Bea has written a computer program that randomly generates 7 letters of the alphabet without replacement, what is the chance a random list will contain her name, such as, 'cbeadfk'. Answer as a fully simplified fraction.
My solution is: There are 26 letters in the alphabet and 7 are chosen each time, therefore the number of possible permutations is, 26P7 = 3315312000. We are interested in strings containing B, E, A in that order so we take those letters out of the alphabet and string, leaving 4 positions with 23 letters to choose from. The string bea can appear in 5 different permutations for each arrangement of the remaining 4 letters. So the amount of strings containing bea is (23P4)*5 = 1062600 favourable/total = 1062600/3315312000=1/3120
Is my answer correct?
Another way to calculate it:
Choosing $m$ letters in sequence without replacement from the $26$ letters, you have probability $m/26$ to choose the letter B. But in order for the seven letters to include “BEA” the letter B has to be among the first five letters chosen.

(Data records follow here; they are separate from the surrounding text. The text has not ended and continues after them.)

First-principles data

Ag₃BaIn [I4mm] by r²SCAN => density of states within about 0.2 eV of the Fermi level 0.442 states/eV per atom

Computed values

Calculations on tetragonal CsAuCl$_{3}$ perovskite (#139) (on the r2SCAN+rVV10 structure) with QSGW yield a computed smallest direct band-gap energy E$_{g}$,dir of 1.64 eV.
Calculations on zinc telluride (#216) (on the r2SCAN+rVV10 structure) with LC-ωPBE yield a computed smallest direct band-gap energy E$_{g}$,dir of 6.73 eV. As measured, ZnTe (F-43m) has a band gap of 2.25 eV (zinc blende).
Calculations on beta-AgI (P63mc) (on the r2SCAN+rVV10 structure) with G0W0@r²SCAN yield a computed smallest direct band-gap energy E$_{g}$,dir of 2.97 eV. Measurements on AgI (P63mc) find a band gap of 2.8 eV (wurtzite, 300 K).
Calculations on CeMoO$_{4}$Cl (#7) with r²SCANh yield a computed smallest direct band-gap energy E$_{g}$,dir of 2.03 eV.
Calculations on sodium beta-alumina (NaAl$_{11}$O$_{17}$) with r²SCAN0 yield a computed smallest direct band-gap energy E$_{g}$,dir of 7.78 eV. In the lab, it shows a band gap of 6.0 eV (β-alumina).
With HSE, we obtain for B-type samarium(III) oxide (on the r2SCAN structure) (remark: 4f levels left out) a computed smallest direct band-gap energy E$_{g}$,dir of 5.41 eV. In the lab, Sm2O3 (B-form, C2/m) shows an optical gap of 5.04 eV (film, 298 K, UV absorption edge).
With GGA-PBE, we obtain for alpha-germanium(II) sulfide a computed smallest direct band-gap energy E$_{g}$,dir of 1.24 eV. In experiments on it, the smallest direct gap is 1.59 eV (single crystal, 295 K, photoreflectance).
Calculations on alpha-BaZn$_{2}$As$_{2}$ (on the r2SCAN structure) with HSE06 with spin-orbit coupling yield a computed smallest direct band-gap energy E$_{g}$,dir of 0.71 eV.
With BEEF-vdW, we obtain for Na5Al3F14 (P4/mnc) a computed smallest direct band-gap energy E$_{g}$,dir of 6.72 eV.
With GLLB-SC, we obtain for barium copper sulfide fluoride (#129) (on the r2SCAN structure) a computed smallest direct band-gap energy E$_{g}$,dir of 3.22 eV. Measurements on BaCuSF (P4/nmm) find an optical gap of 3.2 eV (at about 300 K).
With B3LYP, we obtain for layered caesium antimony iodide a computed smallest direct band-gap energy E$_{g}$,dir of 2.67 eV.
Calculations on α-selenium(IV) oxide with B3LYP yield a computed smallest direct band-gap energy E$_{g}$,dir of 5.73 eV.
Calculations on InSb$_{2}$S$_{4}$Cl (#12) with optB86b-vdW yield a computed smallest direct band-gap energy E$_{g}$,dir of 1.55 eV. In experiments on InSb2S4Cl (C2/m), the band gap is 1.8 eV (UV-vis diffuse reflectance).
Calculations on monazite-type europium(III) phosphate with HSEsol yield a computed smallest direct band-gap energy E$_{g}$,dir of 3.09 eV.
Calculations on B20 osmium monosilicide (on the r2SCAN structure) with B3LYP yield a computed smallest direct band-gap energy E$_{g}$,dir of 1.55 eV. Experimentally, it has a band gap of 0.34 eV (cubic).
With HSE06, corrected for spin-orbit coupling, we obtain for rhombohedral Bi2Te3 (R-3m) a computed smallest direct band-gap energy E$_{g}$,dir of 0.09 eV. In experiments on Bi2Te3 (R-3m), the smallest direct gap is 0.18 eV.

Computed values

Formula & Space group & Case & Method & Remark & net spin moment [μB/atom] & measured \\
\hline
Fe$_2$NiZnN & #123 & - & optB86b-vdW & - & 0.8 & - \\
SrFeF$_6$ & #148 & - & SOGGA11 & - & 0.2 & - \\
Cu$_2$MnGeSe$_3$Te & #8 & - & PBEsol & - & 0.6 & - \\
FePtNi & #107 & - & r2SCAN & - & 1.4 & - \\
Ag2AuCoO4 & Pm & - & r2SCANh & doubtful: it relaxed to a cell whose proportions differ from the given one's by over 8% & 0.0 & - \\
ScFeO$_3$ & #167 & - & r2SCAN+SOC & - & 1.0 & - \\
CoNi$_2$Mn & #166 & - & r2SCAN+rVV10 & - & 1.7 & - \\
La2Co4Ge3As & Amm2 & - & HSE06 & - & 0.7 & - \\
full-Heusler MnCo$_2$Sn & - & (001) biaxial strain, ε = -3% & r2SCAN & - & 1.3 & unstrained MnCo2Sn (Fm-3m): saturation moment per atom 1.235 μB (powder, 5 K, SQUID) \\
FeCoB & #46 & - & HSEsol & - & 1.5 & - \\
Co2ZnSn & Fm-3m & - & rMGGAC & doubtful: the run may have ended in a false, metastable or unconverged electronic or spin state & 0.3 & - \\
Heusler TiCo$_2$Al & #225 & uniaxial strain ∥ [110]: +2%, transverse dimensions constant & PBEsol & - & 0.2 & unstrained TiCo2Al (L2_1, Fm-3m): saturation moment per atom 0.177 μB \\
Calculated properties

Q: What does r²SCAN+rVV10 give for monoclinic (P21/c) HfO2 (clamped to the polar phase's (011) plane at -3% biaxial strain, in its own lowest orientation)?
A: The mean Bader charge of Hf is 2.73 e and the mean Bader charge of O is -1.36 e.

Calculations on In3Au2AgY3 in P-62m, no. 189 with r2SCAN (remark: metallic, and in good metals electrons carry most of the heat) yield a Pugh's ductility index (B/G) of 2.33, a longitudinal wave velocity of 3.92 km/s, a shear sound velocity of 2.05 km/s, an average sound velocity of 2.29 km/s, a Debye temperature (Θ_D) of 240 K and a minimum phonon thermal conductivity of 0.55 W/(m·K).

With r2SCAN, we obtain for ZnMgCa3 in Cmcm, no. 63 (remark: metallic, and in good metals electrons carry most of the heat) a Pugh's ductility index (B/G) of 1.51, a longitudinal wave velocity of 4.60 km/s, a shear sound velocity of 2.73 km/s, an average sound velocity of 3.02 km/s, a Debye temperature (Θ_D) of 287 K and a minimum phonon thermal conductivity of 0.57 W/(m·K).

Calculations on AgBS2 in P2_1, no. 4 with r2SCAN yield a Pugh's ductility index (B/G) of 2.71, a longitudinal wave velocity of 3.65 km/s, a shear sound velocity of 1.82 km/s, an average sound velocity of 2.04 km/s, a Debye temperature (Θ_D) of 227 K and a minimum phonon thermal conductivity of 0.57 W/(m·K).

Calculations on Fe2Ba2P2N in C2/m, no. 12 with r2SCAN yield a Pugh's ductility index (B/G) of 1.52, a longitudinal wave velocity of 4.58 km/s, a shear sound velocity of 2.71 km/s, an average sound velocity of 3.00 km/s, a Debye temperature (Θ_D) of 326 K and a minimum phonon thermal conductivity of 0.74 W/(m·K).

Compound & Symmetry & Theory & Result \\
\hline
Au$_2$CuGaSc$_4$ & R$\bar{3}$m & r2SCAN & Ga 4s orbital occupancy per atom 1.3; barycentre of the filled part of the Ga 4s band referenced to the Fermi energy -6.57 eV; Ga 4p orbital occupancy per atom 2.8; barycentre of the filled part of the Ga 4p band referenced to the Fermi energy -2.45 eV \\
C$_{14}$H$_{12}$O$_2$Se & C2/c & r²SCAN+rVV10 & electron DOS effective mass 6.7 mₑ; effective DOS N$_c$ (T = 300 K) 4.4e+20 cm⁻³; CB1–CB2 separation 0.02 eV; m$_h$* 6.6 mₑ; m*$_{DOS}$,h 7.7 mₑ; effective density of states in the valence band at 300 K 5.3e+20 cm⁻³ \\
CNi$_2$SiY$_2$ & Immm & r2SCAN & E$_{form}$ -0.60 eV per atom \\
Br$_8$CsIn$_2$Tl & I$\bar{4}$ & r²SCAN+rVV10 & electron DOS effective mass 2.9 mₑ; effective DOS N$_c$ (T = 300 K) 1.2e+20 cm⁻³; CB1–CB2 separation 0.39 eV; m$_h$* 7.1 mₑ; m*$_{DOS}$,h 9.3 mₑ; effective density of states in the valence band at 300 K 7.2e+20 cm⁻³ \\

DFT results

Compound & Symmetry & System & Theory & Remark & Result & expt. \\
\hline
wurtzite BeS & #186 & - & PBEsol on HSE06 bands + spin-orbit coupling & doubtful & direction-averaged μ_e at 300 K 633.7 cm²/Vs; electron mobility in the ab plane at 300 K 508.8 cm²/Vs; c-axis electron mobility at 300 K 883.4 cm²/Vs; 300 K hole mobility μ_p, avg. over crystal directions 173.8 cm²/Vs; basal-plane μ_p at 300 K 196.5 cm²/Vs & - \\
zinc-blende InP & #216 & biaxial ε_∥ = +1%, (110) plane & PBEsol on HSE06 bands + spin-orbit coupling & - & direction-averaged μ_e at 300 K 3919 cm²/Vs; mean electron mobility in the plane of strain at 300 K 3951 cm²/Vs; out-of-plane component of the electron mobility μ_n under in-plane strain (300 K) 3855 cm²/Vs; 300 K hole mobility μ_p, avg. over crystal directions 266.8 cm²/Vs; mean μ_p within the strained plane at T = 300 K 128.4 cm²/Vs; hole mobility μ_h normal to the plane of strain at 300 K 543.5 cm²/Vs & unstrained InP (F-43m): hole mobility = 150 cm²/(V s) (low-field); unstrained InP (sphalerite, F-43m): electron mobility = 4600 cm²/(V s) (298 K) \\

The total probability of that is $5/26.$
Given that B is among the first five letters, the probability that the next letter is E is $1/25.$ Given B in the first five letters followed by E, the probability that the next letter is A is $1/24.$
So altogether the probability of “BEA” within the first seven letters is $$ \frac5{26} \cdot \frac1{25} \cdot \frac1{24} = \frac1{3120}, $$ which agrees with your answer. I also agree that your method is correct. (It is not an accident that both methods get the same answer!)